Posted at 07:00 AM ET, 04/13/2006
Making Companies Pay for Bad Service
How's this for a radical idea? If you can't quickly reach a customer-service representative, you should be compensated for your time and effort.
Or this? You should get a credit on your next bill if the first customer-service rep doesn't have your records or can't solve your problem. Ditto, if you're billed incorrectly and have to call or e-mail the company to get the problem fixed.
Roman says he's become increasingly dissatisfied with how customers are treated. They have long hold times on the phone, are transferred to call centers either in the U.S. or offshore where answers are hard to find and often incomplete.

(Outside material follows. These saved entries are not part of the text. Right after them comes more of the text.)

| Formula | Symmetry | System | Method | Remark | Result | experiment |
|---|---|---|---|---|---|---|
| In3GaPAs3 | Cm | (010) surface, 6.3 Å film | PBEsol+D3 | - | calculated smallest direct gap 0.768 eV | - |
| (0 1 0)-oriented monoclinic Cu1 Ge1 O3 surface | P2₁/c | thickness t = 6.8 Å | DFT-HSE06 | doubtful: two programs disagree under PBEsol | net magnetic moment 0.20 μB/atom | - |
| monoclinic Ca1 Cr2 Se4 | P2/m | - | DFT-HSE06 | - | calculated widest gap near the Fermi level 1.005 eV; calculated gap between filled and empty levels 1.005 eV; largest spin moment on one atom 3.185 μB | - |
| hcp Sn | P63/mmc | (11-20) surface, 10.1 Å film | DFT-r2SCAN | - | mean distance to the nearest neighbour 3.125 Å; distance between the film's outermost nuclei 7.767 Å; shortest distance between two atoms 3.075 Å | - |
| HfTiS2Se2 | P2/m | sheet, 2 layers | rev-vdW-DF2 | - | work function 5.72 eV | - |
| ilmenite-type MgGeO₃ | - | Sn_{Mg}, 1 of 8 replaced | DFT-r2SCAN | - | calculated widest gap near the Fermi level 2.710 eV; calculated gap between filled and empty levels 1.964 eV | undoped MgGeO3 (Pbca): optical gap = 5.68 eV (polycrystal, 295 K, diffuse reflectance) |
| tetragonal Be2 S1 Se4 Zn3 | I4̄m2 | - | r²SCAN+rVV10 | - | volume 19.6 Å³/atom | - |
| Ta5Co | Cmmm | (010) surface, 13.3 Å film | DFT-r2SCAN | - | mean distance to the nearest neighbour 2.658 Å; distance between the film's outermost nuclei 11.09 Å; shortest distance between two atoms 2.514 Å | - |
| elpasolite K₂LiAlH₆ | - | neutral V_{Li}, 40-atom simulation cell | DFT-r2SCAN | - | mean outward shift of the defect site's first shell of neighbours 0.088 Å; largest shift of a host atom 0.088 Å | - |
| monoclinic Hf4 S10 Zr1 | C2/m | As_{S} (site 1 of 5), doped with 10% arsenic | r²SCAN+D3(BJ) | - | calculated widest gap near the Fermi level 0.286 eV; calculated gap between filled and empty levels 0.000 eV | - |
| (112̄0)-oriented trigonal Ge1 Pd1 Pt1 surface | P3m1 | thickness t = 8.1 Å | DFT-PBEsol | - | surface energy 1.57 J/m2 | - |
| monoclinic Hf1 S6 Se2 Zr3 | P2/m | Ta_{Zr} (site 3 of 3), 1 of 6 replaced | DFT-PBEsol | doubtful: the moment doesn't fit the electron count, so bands are partly filled on this k-mesh | net spin moment of the cell 0.536 μB; largest spin moment on one atom 0.319 μB | - |
| (0 1 0)-oriented orthorhombic Ca1 Sr5 Zn6 surface | Cmmm | thickness t = 8.0 Å | DFT-PBEsol | - | work function 2.76 eV | - |
| triclinic C6 Hf3 Nb1 Ta2 | P1̄ | - | DFT-r2SCAN | - | lattice constant a 3.212 Å; lattice constant b 5.581 Å; lattice constant c 8.497 Å | - |
| tetragonal Al1 Au14 Mg1 | P4/mmm | neutral V_{Au} (site 3 of 5), 32-atom supercell, referenced to the pure elements | DFT-HSE06 | doubtful: it includes the strain energy of another functional's geometry | formation energy 0.57 eV | - |
| orthorhombic Ag1 Al5 Cu1 Pt1 | Cmcm | - | EAM (force field) | - | transverse speed of sound in a polycrystal 2.534 km/s; elastic Debye temperature 338.2 K | - |
| tetragonal Hg1 Mg1 Se2 | I4̄2d | - | SevenNet-0 (machine-learned potential) | - | volume 29.0 Å³/atom | - |
| Ti4WCo3 | P4/mmm | (110) surface, 4.3 Å film | MACE-MPA-0 (machine-learned potential) | - | surface energy 1.96 J/m2 | - |
| hexagonal Ga3 Rh1 Ti2 | P6₃/mmc | Pb_{Ga} (11-fold site), 1 of 18 replaced | r²SCAN+SOC | - | density of states within about 0.4 eV of the Fermi level 0.557 states/eV per atom | - |
| monoclinic C4 Ti2 V3 | C2/m | - | DFT-HSE06 | - | calculated band gap 0.00 eV | - |
| cubic Cu7 La1 O12 | Im3̄ | neutral Oᵢ, 40-atom supercell, referenced to the pure elements | DFT-r2SCAN | - | formation energy 2.63 eV | - |
| (1 0 0)-oriented orthorhombic Co1 Ti1 surface | Pnma | thickness t = 5.2 Å | DFT-HSE06 | doubtful: it includes the strain energy of another functional's geometry | surface energy 2.50 J/m2 | - |
| (1 0 0)-oriented monoclinic Cl3 Rb1 Sn1 surface | P2₁/m | thickness t = 16.5 Å | DFT-HSE06 | - | mean distance to the nearest neighbour 2.669 Å; distance between the film's outermost nuclei 15.15 Å; shortest distance between two atoms 2.473 Å | - |
| PtSnS | Pca21 | (100) surface, 6.1 Å film | DFT-HSE06 | - | surface energy 0.58 J/m2 | - |
| orthorhombic Fe1 Hf1 Zr2 | Cmc2₁ | - | DFT-r2SCAN | - | formation energy 0.00 eV/atom | - |
| triclinic Ga3 Pd1 Sr3 | P1̄ | neutral V_{Pd}, 28-atom supercell, referenced to the pure elements | DFT-PBEsol | - | formation energy 1.98 eV | - |
| AuIn2 | Fm-3m | - | MGGAC | - | density of states within about 0.4 eV of the Fermi level 0.328 states/eV per atom | - |
| tetragonal Co1 Pt1 | P4/nmm | - | DFT-HSE06 | doubtful: the cells may be in different spin or electronic states, so their differences needn't come from the stated change | net magnetic moment 1.30 μB/atom | Co1 Pt1 (tetragonal, P4/mmm): saturation moment per atom = 1.18 μB (low temperature) |
| TiCuAl5 | R3m | neutral O interstitial, 28-atom cell | DFT-HSE06 | - | density of states within about 0.4 eV of the Fermi level 0.437 states/eV per atom | - |
| La3Cu | Imm2 | - | r²SCAN+SOC | doubtful: it includes the strain energy of another functional's geometry | formation energy -0.03 eV/atom | - |
| (0 0 1)-oriented monoclinic Au6 In3 Sb2 surface | P2₁/c | thickness t = 4.9 Å | OFR2 | doubtful: the cells may differ in a second way, such as a distortion that only some of them made, so their differences needn't come from the stated change | density of states within about 0.2 eV of the Fermi level 0.277 states/eV per atom | - |
| monoclinic Hg4 S3 Se1 | Pm | - | r²SCAN+D3(BJ) | - | bulk modulus 24 GPa | - |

"It's a pretty sad state of affairs now," Roman said in a telephone interview. In fact, "customer service is so poor that the only way I know how to fix it is to get a movement going to put pressure on bad behavior, to make companies respect their customers and value their time, and if not, make them pay for it."
Roman said companies curry our favor and make all sorts of promises to get us to buy their goods. But once they have you as a customer, that attitude changes--the customer is "managed" to get the shortest possible amount of talk-time so customer service reps can handle more calls per hour. "Let's extract a little pain if companies don't respect our time as customers," said Roman whose client list includes Microsoft, Hewlett-Packard, Reliant Energy, IBM, the U.S. Postal Service, Computer Associates and Starwood Hotels.
For the past year, Roman has conducted an online survey, asking consumers to rate their experience with a customer-service call center. Nearly two-thirds of the 300 respondents rated their experience as negative or neutral. And almost all callers had a negative to neutral reaction when the call was outsourced to a third-party call center. It didn't matter if that call center was located in the U.S. or abroad.
Particularly surprising is Roman's finding that college students are less bothered by the automated call centers than older consumers; when it came to menu clutter, 53 percent of college students said they didn't like it compared to 78 percent of adults. "This leads to the interesting question of whether businesses are training young people to expect poor customer-service call experiences," Roman said. After all, he noted, most students have been "raised" on automated call center menus and haven't experienced anything else.
"Considering what we spend for products and services don't we have the right to better treatment?" Roman asked.